I guess that is another possible approach for asynchronous shutdown: ssh2-rs does expose disconnect so an async user could call that first and be reasonably assured that drop won't block. The down side is that it makes the it quite brittle to changes in libssh2 as it is an assumption that libssh2_session_free won't block.

And you still have the problem that if the link has gone, you need to time out, and then shut down the underlying socket, in order to get libssh2 to complete the disconnection.

I looked at the source for the perl libssh2 wrapper (which I have used for years) - it also does not handle this correctly :)
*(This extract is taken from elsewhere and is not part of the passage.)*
Predictions of a model fitted to DFT for possibly hypothetical materials (not simulated directly)

Within ML-r2SCAN meta-GGA, Al2GeTe(110) in I-42d, tetragonal is found to have an E_ads of NH3 (r2SCAN) of -1.21 eV. The (10-14) surface of CeAlGe in P63/mmc was studied in ML-RPBE, where its DFT-RPBE adsorption energy E_ads of N equals -1.46 eV. Within ML-RPBE, Mo4InB4(100) in P-4m2, tetragonal is found to have a DFT-RPBE adsorption energy E_ads of H of -0.48 eV. Ti11V5Cr5Si11(10-1) in Pm, monoclinic was studied in ML-RPBE, where its DFT-RPBE adsorption energy E_ads of H equals -1.00 eV. Within ML-BEEF-vdW, on RPBE's structures, Mg4Si(121) in I4/m, tetragonal is found to have a Cl adsorption energy (BEEF-vdW) of -1.93 eV. Within an ML model of the study of adsorption in HSE06+D4 (starting from r2SCAN's structures), the (11-1) surface plane of titanium dioxide (TiO2) in P21/c, monoclinic is found to have a HSE06-D4 Ead of F of 1.21 eV. Within ML-RPBE, LaZn3Ge9N4(100) in C2, monoclinic is found to have a DFT-RPBE adsorption energy E_ads of H of -0.46 eV. Within ML-RPBE, Sc6NiRu(001) in I4/mmm, tetragonal is found to have an E_ads of CH3 (RPBE) of 0.15 eV. Within ML-RPBE, YTi30C31(10-10) in R-3, rhombohedral is found to have a DFT-RPBE adsorption energy E_ads of S of -2.17 eV. Within ML-RPBE, Fe8As(116) in I4/mmm, tetragonal is found to have a DFT-RPBE adsorption energy E_ads of N of -0.87 eV. The (111) surface plane of monocalcium aluminate (CaAl2O4) in Fm-3m, cubic was studied in an ML model of the study of adsorption in HSE06+D4 (starting from r2SCAN's structures), where its HSE06-D4 Ead of F equals -0.47 eV. Within ML-RPBE, the (10-12) surface of HfMnAs2 in P6/mmm is found to have an E_ads of CO (RPBE) of -1.06 eV.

emesterhazy commented 3 years ago

Hmm, maybe I am misreading the source, but why do you think libssh2_session_free probably won't return EAGAIN if libssh2_session_disconnect succeeds first? It seems like all disconnect does is send a disconnect message to the server - it doesn't actually send any messages to close open channels, so free will still send those and potentially block.

There's a bit of chatter on the mailing list and github that seems to suggest libssh2_session_free returning EAGAIN is a common source of memory leaks. A few examples:

There are also two PRs that attempted to add a new method - libssh2_set_socket_disconnected to "tell the library that no further interaction with the remote server should be attempted." Both seem to have stalled out due to lack of bandwidth to update and review. Perhaps it's worth trying to push this forward in libssh.

harmic commented 3 years ago

Hmmm. You might be right. I was going by this statement in the ssh spec in relation to SSH_MSG_DISCONNECT:

The sender MUST NOT send or receive any data after this message, and the recipient MUST NOT accept any data after receiving this message.

But it looks like you are right - libssh2 sends SSH_MSG_DISCONNECT but does not seem to do anything to prevent further interaction after that.

emesterhazy commented 3 years ago

Based on that my guess is that libssh2 expects the user to close all open channels before calling disconnect and then free. If no data is supposed to be sent after a disconnect, it probably is appropriate to shut down the socket between disconnect and free as well in case there are any lingering channels that haven't been closed yet (since freeing the session would perform IO for the channels).

I quickly read through session_free in libssh2 and I don't see any way that it could return EAGAIN if all channels (including listeners) have already been closed - there doesn't seem to be any other IO baked in.